The value of measurement

There has been a lot of effervescent resistance within the arts to these trends. For some it presents yet another layer of bureaucracy in the artistic process, another exhausting bit of friction in the process of getting work made. For others there is a principled objection to the very concept of measurement. They argue that art is irreducible, especially to numbers. It’s hard to tell sometimes whether 'What Matters?' is a defence against the use of scientific methods per se, or a particular set of uses that derive from a particular set of political beliefs about culture and the public good.

There is good faith measurement and there is bad faith measurement. Good faith measurement is an attempt (however flawed, however misguided) to investigate the impact and value of culture and cultural engagement. By contrast bad faith measurement is a cynical attempt by special interest groups to confect evidence that supports their a priori position. The arguments against bad faith measurement are nothing to do with arts and culture and everything to do with cowardice and corruption. Our sector is like any other, with hack consultants willing to lobotomise themselves and flatter their client so long as the price is right. So much for bad-faith measurement. Debating the merits of good faith measurement is a far more interesting conversation to have.

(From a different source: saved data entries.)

Relaxed surfaces of Ca3Cu4Zn4 (I-43m)

Miller indices refer to the conventional cell with roughly a = 7.6 Å. A slab's termination, or an adsorbate's site, needn't be the most stable one. Unless it was free, the lattice is the bulk crystal's, which may come from another functional.

A (321) slab with OH added as an adsorbate (15 Ca, 20 Cu, 1 H, 1 O and 20 Zn atoms), relaxed in r2SCAN with the first 29 atoms held:
57
Lattice="6.4675 0 0 -2.1558 16.1329 0 0 0 24.2073" pbc="T T F"
Ca -0.402 9.855 6.227
Zn 1.768 2.298 6.323
Cu 5.844 2.332 6.45
Zn 2.831 10.075 6.739
Cu 3.771 3.666 6.886
Cu 1.637 7.854 6.915
Zn -1.542 12.674 6.886
Ca 0.064 5.198 6.99
Ca 1.803 13.159 7.1
Cu 3.794 1.262 7.269
Zn 3.162 5.929 7.353
Ca -2.111 16.01 8.057
Cu 3.709 8.18 8.228
Zn -0.446 7.866 8.375
Zn 5.19 2.759 8.692
Zn 0.913 15.644 8.659
Cu 1.562 9.44 8.777
Cu -0.529 13.559 8.835
Cu 1.639 6.961 9.214
Ca 2.156 2.881 9.254
Ca 4.312 10.947 9.254
Zn 0.856 11.541 9.46
Ca 4.312 5.762 10.252
Cu 1.552 13.828 10.252
Zn 3.9 13.828 10.252
Zn 3.012 8.524 10.633
Zn 0.856 5.287 10.663
Cu -0.517 15.211 10.731
Cu 5.95 3.181 10.811
Ca 4.293 0.644 11.248
Ca -0.034 8.636 11.219
Cu -0.506 12.743 11.177
Zn 0.915 1.155 11.563
Cu 1.659 3.458 12.076
Zn 3.99 3.492 12.35
Ca 2.062 11.421 12.315
Zn 0.908 14.298 12.585
Zn -1.25 11.136 12.668
Cu -0.368 4.826 12.754
Cu 3.911 8.954 12.775
Ca 4.201 14.38 13.129
Cu 6.103 2.381 13.257
Ca 2.053 6.588 13.4
Zn 5.286 6.908 13.569
Cu -0.424 9.274 14.113
Zn 4.888 0.82 14.525
Zn 1.403 3.749 14.457
Ca 1.859 0.643 14.641
Cu 4.013 10.63 14.657
Cu 1.91 14.686 14.704
Zn 1.846 9.58 14.79
Cu 3.934 8.216 15.072
Ca 4.598 4.161 15.196
O -1.197 14.724 15.208
Zn 2.752 12.493 15.269
Ca -0.271 12.611 15.319
H 4.456 14.8 15.74

A (321) slab (15 Ca, 20 Cu and 20 Zn atoms), relaxed in r2SCAN with the first 27 atoms held:
55
Lattice="6.4675 0 0 -2.1558 16.1329 0 0 0 24.2073" pbc="T T F"
Zn 3.09 12.722 6.362
Ca 0.015 12.13 6.468
Ca 4.389 4.198 6.56
Cu 3.844 8.158 6.624
Cu 3.891 10.617 7.027
Cu 1.85 14.671 7
Zn 5.145 0.646 7.083
Zn 1.069 3.869 7.111
Zn 1.782 9.414 7.192
Ca 2.116 1.016 7.425
Cu -0.548 9.223 7.564
Zn 5.224 6.893 8.133
Ca 2.021 6.479 8.374
Cu 5.966 2.361 8.464
Ca 4.283 14.385 8.579
Cu 3.791 8.931 8.9
Cu -0.497 4.826 8.988
Zn -1.3 11.049 9.048
Zn 0.856 14.286 9.078
Cu 1.552 3.457 9.46
Zn 3.9 3.457 9.46
Ca 2.156 11.523 9.46
Zn 0.856 1.17 10.252
Ca 4.312 0.576 10.457
Ca 0 8.643 10.457
Cu -0.517 12.722 10.498
Cu 5.95 3.181 10.896
Zn 0.895 5.315 11.024
Cu -0.531 15.207 11.038
Zn 2.993 8.39 11.054
Ca 4.357 5.684 11.524
Cu 1.511 13.791 11.486
Zn 3.849 13.874 11.545
Ca 4.209 10.925 12.239
Zn 0.793 11.494 12.254
Ca 2.09 2.85 12.451
Cu 1.8 6.828 12.582
Cu 1.615 9.392 12.895
Cu -0.581 13.506 12.896
Zn 5.174 2.748 13.008
Zn 0.904 15.642 13.051
Zn -0.331 7.731 13.311
Cu 3.831 8.206 13.447
Ca -2.102 15.99 13.731
Cu 3.803 1.258 14.435
Zn 3.343 5.984 14.451
Ca 1.725 13.19 14.604
Zn 4.745 12.501 14.725
Cu 3.795 3.667 14.815
Ca 0.2 5.162 14.798
Cu 1.784 7.897 14.798
Zn 2.928 10.184 14.872
Cu 5.871 2.33 15.242
Ca -0.358 9.822 15.324
Zn 1.798 2.294 15.408

A (110) slab with H added as an adsorbate (6 Ca, 8 Cu, 1 H and 8 Zn atoms), relaxed in r2SCAN with the first 11 atoms held:
23
Lattice="6.4675 0 0 -2.1558 6.0976 0 0 0 24.7522" pbc="T T F"
Cu 1.674 2.367 6.413
Ca 4.271 6.041 7.308
Zn 3.104 0.643 7.426
Zn -0.429 3.141 7.426
Cu 3.704 3.032 7.637
Cu 1.624 4.503 7.637
Cu 1.589 2.247 8.771
Zn 3.012 4.259 9.623
Ca 4.312 1.524 10.167
Ca 0 4.573 10.167
Zn 0.856 1.21 10.711
Cu 3.784 5.359 11.546
Zn 3.901 0.04 12.717
Zn 5.113 3.6 12.73
Ca 2.086 3.077 12.779
Cu -0.587 6.012 12.812
Cu -0.478 1.433 12.898
Cu 3.815 5.326 14.046
Zn 1.068 1.186 14.911
Ca 4.255 1.013 15.509
Ca -0.35 4.142 15.493
Zn 2.879 3.732 15.652
H 4.314 3.05 16.482

A (110) slab with H added as an adsorbate (6 Ca, 8 Cu, 1 H and 8 Zn atoms), relaxed in r2SCAN with the first 11 atoms held:
23
Lattice="6.4675 0 0 -2.1558 6.0976 0 0 0 24.7522" pbc="T T F"
Zn 2.789 3.945 6.628
Ca 4.303 1.247 6.793
Ca -0.258 4.473 6.793
Zn 0.968 1.369 7.334
Cu 3.823 5.407 8.177
Cu 1.552 0 9.444
Zn 3.9 0 9.444
Cu -0.517 1.463 9.444
Ca 2.156 3.049 9.444
Zn -1.3 3.677 9.444
Cu 3.794 5.366 10.711
Zn 0.873 1.237 11.487
Ca 4.387 1.461 12.176
Ca -0.085 4.625 12.174
Zn 3.036 4.292 12.66
Cu 1.574 2.227 13.443
Cu 3.599 2.929 14.638
Cu 1.562 4.371 14.637
Zn 3.033 0.528 14.75
Zn -0.516 3.041 14.747
Ca 4.187 5.926 15.263
Cu 1.52 2.153 15.848
H 0.838 1.182 16.853

A (110) slab with CH3 added as an adsorbate (1 C, 6 Ca, 8 Cu, 3 H and 8 Zn atoms), relaxed in r2SCAN with the first 11 atoms held:
26
Lattice="6.4675 0 0 -2.1558 6.0976 0 0 0 24.7522" pbc="T T F"
Zn 2.789 3.945 6.628
Ca 4.303 1.247 6.793
Ca -0.258 4.473 6.793
Zn 0.968 1.369 7.334
Cu 3.823 5.407 8.177
Cu 1.552 0 9.444
Zn 3.9 0 9.444
Cu -0.517 1.463 9.444
Ca 2.156 3.049 9.444
Zn -1.3 3.677 9.444
Cu 3.794 5.366 10.711
Zn 0.876 1.236 11.493
Ca 4.394 1.495 12.156
Ca -0.053 4.639 12.157
Zn 3.043 4.3 12.664
Cu 1.567 2.215 13.462
Cu 3.597 2.927 14.642
Cu 1.567 4.364 14.643
Zn 3.053 0.528 14.707
Zn -0.515 3.055 14.71
Ca 4.202 5.94 15.209
Cu 1.505 2.123 15.872
C 0.731 1.02 17.335
H -1.062 6.083 17.448
H 6.103 1.019 17.454
H 1.103 1.539 18.222

A (110) slab with CH3 added as an adsorbate (1 C, 6 Ca, 8 Cu, 3 H and 8 Zn atoms), relaxed in r2SCAN with the first 11 atoms held:
26
Lattice="6.4675 0 0 -2.1558 6.0976 0 0 0 24.7522" pbc="T T F"
Cu 1.674 2.367 6.413
Ca 4.271 6.041 7.308
Zn 3.104 0.643 7.426
Zn -0.429 3.141 7.426
Cu 3.704 3.032 7.637
Cu 1.624 4.503 7.637
Cu 1.589 2.247 8.771
Zn 3.012 4.259 9.623
Ca 4.312 1.524 10.167
Ca 0 4.573 10.167
Zn 0.856 1.21 10.711
Cu 3.793 5.347 11.546
Zn 3.907 0.022 12.712
Zn 5.124 3.599 12.735
Ca 2.1 3.067 12.804
Cu -0.581 6.014 12.8
Cu -0.478 1.427 12.883
Cu 3.817 5.329 14.051
Zn 1.057 1.166 14.905
Ca 4.224 1.061 15.475
Ca -0.336 4.162 15.479
Zn 2.91 3.76 15.681
H 5.451 2.492 17.227
C 4.46 3.002 17.182
H 4.607 3.939 17.734
H 3.826 2.399 17.846

A (110) slab with CH3 added as an adsorbate (1 C, 6 Ca, 8 Cu, 3 H and 8 Zn atoms), relaxed in r2SCAN with the first 11 atoms held:
26
Lattice="6.4675 0 0 -2.1558 6.0976 0 0 0 24.7522" pbc="T T F"
Cu 1.674 2.367 6.413
Ca 4.271 6.041 7.308
Zn 3.104 0.643 7.426
Zn -0.429 3.141 7.426
Cu 3.704 3.032 7.637
Cu 1.624 4.503 7.637
Cu 1.589 2.247 8.771
Zn 3.012 4.259 9.623
Ca 4.312 1.524 10.167
Ca 0 4.573 10.167
Zn 0.856 1.21 10.711
Cu 3.773 5.37 11.557
Ca 2.197 3.041 12.688
Cu 5.888 1.49 12.771
Zn -1.273 3.729 12.793
Zn 1.707 6.073 12.809
Cu 1.522 0.056 12.857
Cu 3.795 5.452 14.079
Zn 0.838 1.501 14.842
Zn 2.786 3.766 15.458
Ca -0.302 4.487 15.558
Ca 4.13 1.005 15.651
C 0.921 5.73 17.402
H 2.646 0.597 17.728
H 1.948 5.708 17.805
H 0.401 4.989 18.029

A (321) slab with H added as an adsorbate (15 Ca, 20 Cu, 1 H and 20 Zn atoms), relaxed in r2SCAN with the first 27 atoms held:
56
Lattice="6.4675 0 0 -2.1558 16.1329 0 0 0 24.2073" pbc="T T F"
Zn 3.09 12.722 6.362
Ca 0.015 12.13 6.468
Ca 4.389 4.198 6.56
Cu 3.844 8.158 6.624
Cu 3.891 10.617 7.027
Cu 1.85 14.671 7
Zn 5.145 0.646 7.083
Zn 1.069 3.869 7.111
Zn 1.782 9.414 7.192
Ca 2.116 1.016 7.425
Cu -0.548 9.223 7.564
Zn 5.224 6.893 8.133
Ca 2.021 6.479 8.374
Cu 5.966 2.361 8.464
Ca 4.283 14.385 8.579
Cu 3.791 8.931 8.9
Cu -0.497 4.826 8.988
Zn -1.3 11.049 9.048
Zn 0.856 14.286 9.078
Cu 1.552 3.457 9.46
Zn 3.9 3.457 9.46
Ca 2.156 11.523 9.46
Zn 0.856 1.17 10.252
Ca 4.312 0.576 10.457
Ca 0 8.643 10.457
Cu -0.517 12.722 10.498
Cu 5.95 3.181 10.896
Zn 0.884 5.302 11.036
Cu -0.547 15.209 11.034
Zn 2.99 8.399 11.066
Cu 1.52 13.831 11.495
Ca 4.319 5.653 11.569
Zn 3.856 13.88 11.555
Zn 0.883 11.542 12.242
Ca 4.262 10.932 12.265
Ca 2.005 2.775 12.488
Cu 1.737 6.859 12.587
Cu 1.568 9.409 12.881
Cu -0.563 13.49 12.876
Zn 5.114 2.671 12.977
Zn 0.807 15.681 13.053
Zn -0.396 7.793 13.329
Cu 3.764 8.247 13.47
Ca 4.277 15.825 13.98
Cu 3.737 1.276 14.465
Zn 3.281 6.03 14.468
Zn 4.572 12.659 14.746
Ca 1.639 13.276 14.712
Cu 3.755 3.699 14.771
Ca 0.156 5.192 14.769
Cu 1.713 7.96 14.804
Zn 2.846 10.287 14.838
Cu 5.825 2.357 15.221
Ca -0.444 9.961 15.281
Zn 1.749 2.332 15.439
H 3.673 14.014 15.359

A (321) slab with H added as an adsorbate (15 Ca, 20 Cu, 1 H and 20 Zn atoms), relaxed in r2SCAN with the first 27 atoms held:
56
Lattice="6.4675 0 0 -2.1558 16.1329 0 0 0 24.2073" pbc="T T F"
Zn 3.09 12.722 6.362
Ca 0.015 12.13 6.468
Ca 4.389 4.198 6.56
Cu 3.844 8.158 6.624
Cu 3.891 10.617 7.027
Cu 1.85 14.671 7
Zn 5.145 0.646 7.083
Zn 1.069 3.869 7.111
Zn 1.782 9.414 7.192
Ca 2.116 1.016 7.425
Cu -0.548 9.223 7.564
Zn 5.224 6.893 8.133
Ca 2.021 6.479 8.374
Cu 5.966 2.361 8.464
Ca 4.283 14.385 8.579
Cu 3.791 8.931 8.9
Cu -0.497 4.826 8.988
Zn -1.3 11.049 9.048
Zn 0.856 14.286 9.078
Cu 1.552 3.457 9.46
Zn 3.9 3.457 9.46
Ca 2.156 11.523 9.46
Zn 0.856 1.17 10.252
Ca 4.312 0.576 10.457
Ca 0 8.643 10.457
Cu -0.517 12.722 10.498
Cu 5.95 3.181 10.896
Zn 0.889 5.31 11.023
Cu -0.498 15.214 11.041
Zn 2.989 8.442 11.075
Ca 4.343 5.697 11.51
Cu 1.534 13.767 11.501
Zn 3.864 13.908 11.482
Zn 0.785 11.486 12.235
Ca 4.186 10.981 12.316
Ca 2.079 2.838 12.46
Cu 1.777 6.85 12.56
Cu -0.578 13.508 12.872
Zn 5.161 2.72 12.996
Cu 1.626 9.428 12.956
Zn 0.943 15.56 13.109
Zn -0.326 7.795 13.328
Cu 3.828 8.161 13.435
Ca -2.111 15.951 13.746
Cu 3.796 1.242 14.435
Zn 3.284 5.94 14.422
Ca 1.684 12.993 14.706
Cu 3.79 3.643 14.812
Ca 0.148 5.172 14.757
Cu 1.775 7.869 14.803
Zn 3.03 10.065 14.922
Zn -1.563 12.487 14.856
Cu 5.871 2.319 15.23
Zn 1.792 2.281 15.416
Ca -0.292 9.856 15.428
H -0.158 12.083 15.883

A (321) slab with H added as an adsorbate (15 Ca, 20 Cu, 1 H and 20 Zn atoms), relaxed in r2SCAN with the first 27 atoms held:
56
Lattice="6.4675 0 0 -2.1558 16.1329 0 0 0 24.2073" pbc="T T F"
Zn 3.09 12.722 6.362
Ca 0.015 12.13 6.468
Ca 4.389 4.198 6.56
Cu 3.844 8.158 6.624
Cu 3.891 10.617 7.027
Cu 1.85 14.671 7
Zn 5.145 0.646 7.083
Zn 1.069 3.869 7.111
Zn 1.782 9.414 7.192
Ca 2.116 1.016 7.425
Cu -0.548 9.223 7.564
Zn 5.224 6.893 8.133
Ca 2.021 6.479 8.374
Cu 5.966 2.361 8.464
Ca 4.283 14.385 8.579
Cu 3.791 8.931 8.9
Cu -0.497 4.826 8.988
Zn -1.3 11.049 9.048
Zn 0.856 14.286 9.078
Cu 1.552 3.457 9.46
Zn 3.9 3.457 9.46
Ca 2.156 11.523 9.46
Zn 0.856 1.17 10.252
Ca 4.312 0.576 10.457
Ca 0 8.643 10.457
Cu -0.517 12.722 10.498
Cu 5.95 3.181 10.896
Zn 0.887 5.333 11.015
Zn 2.984 8.358 11.062
Cu -0.537 15.204 11.051
Ca 4.335 5.653 11.513
Cu 1.506 13.779 11.489
Zn 3.847 13.843 11.549
Ca 4.229 10.873 12.234
Zn 0.806 11.45 12.225
Ca 2.033 2.9 12.521
Cu 1.753 6.821 12.614
Cu 1.578 9.345 12.948
Cu -0.581 13.482 12.9
Zn 5.145 2.763 13
Zn 0.913 15.617 13.073
Zn -0.417 7.731 13.174
Cu 3.755 8.153 13.513
Ca -2.099 15.984 13.725
Cu 3.818 1.251 14.443
Zn 3.308 5.914 14.411
Ca 1.751 13.107 14.566
Zn 4.81 12.368 14.721
Cu 3.83 3.646 14.858
Cu 1.744 7.831 14.903
Zn 2.948 10.155 14.857
Ca 0.144 5.296 14.951
Cu 5.914 2.359 15.208
Ca -0.403 9.592 15.423
Zn 1.828 2.307 15.455
H 0.709 7.503 16.067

At the very heart of 'What Matters?' is an unshakeable conviction that art is something exceptional, something apart, something outside the everyday commodified material culture that’s all around us. Time and again the authors seem very confident not only in the truth of their perspective on this but that it also reflects a wider public consensus. I’m not so sure. There is some heavy philosophy and sociology out there to help you navigate this issue, but put simply it’s perfectly obvious that these days one person’s tin of soup is another person’s masterpiece. You don’t need Andy Warhol to spell this out for you.

Deficient alternatives

All this intellectual critique might leave you wondering what solutions exist to administer public funding for the arts without resorting to metrics and measurement. There’s a good deal of sympathy in ‘What Matters?’ for Brian McMaster’s short-lived policy of 'Supporting Excellence', which will be very familiar to ArtsProfessional readers in the UK. McMaster made some very appealing suggestions about prizing expert judgement and taking due care to support talented people producing excellent work. This proved useless to Arts Council England: an agency charged with disbursing funds on behalf of the public in a transparent and accountable way.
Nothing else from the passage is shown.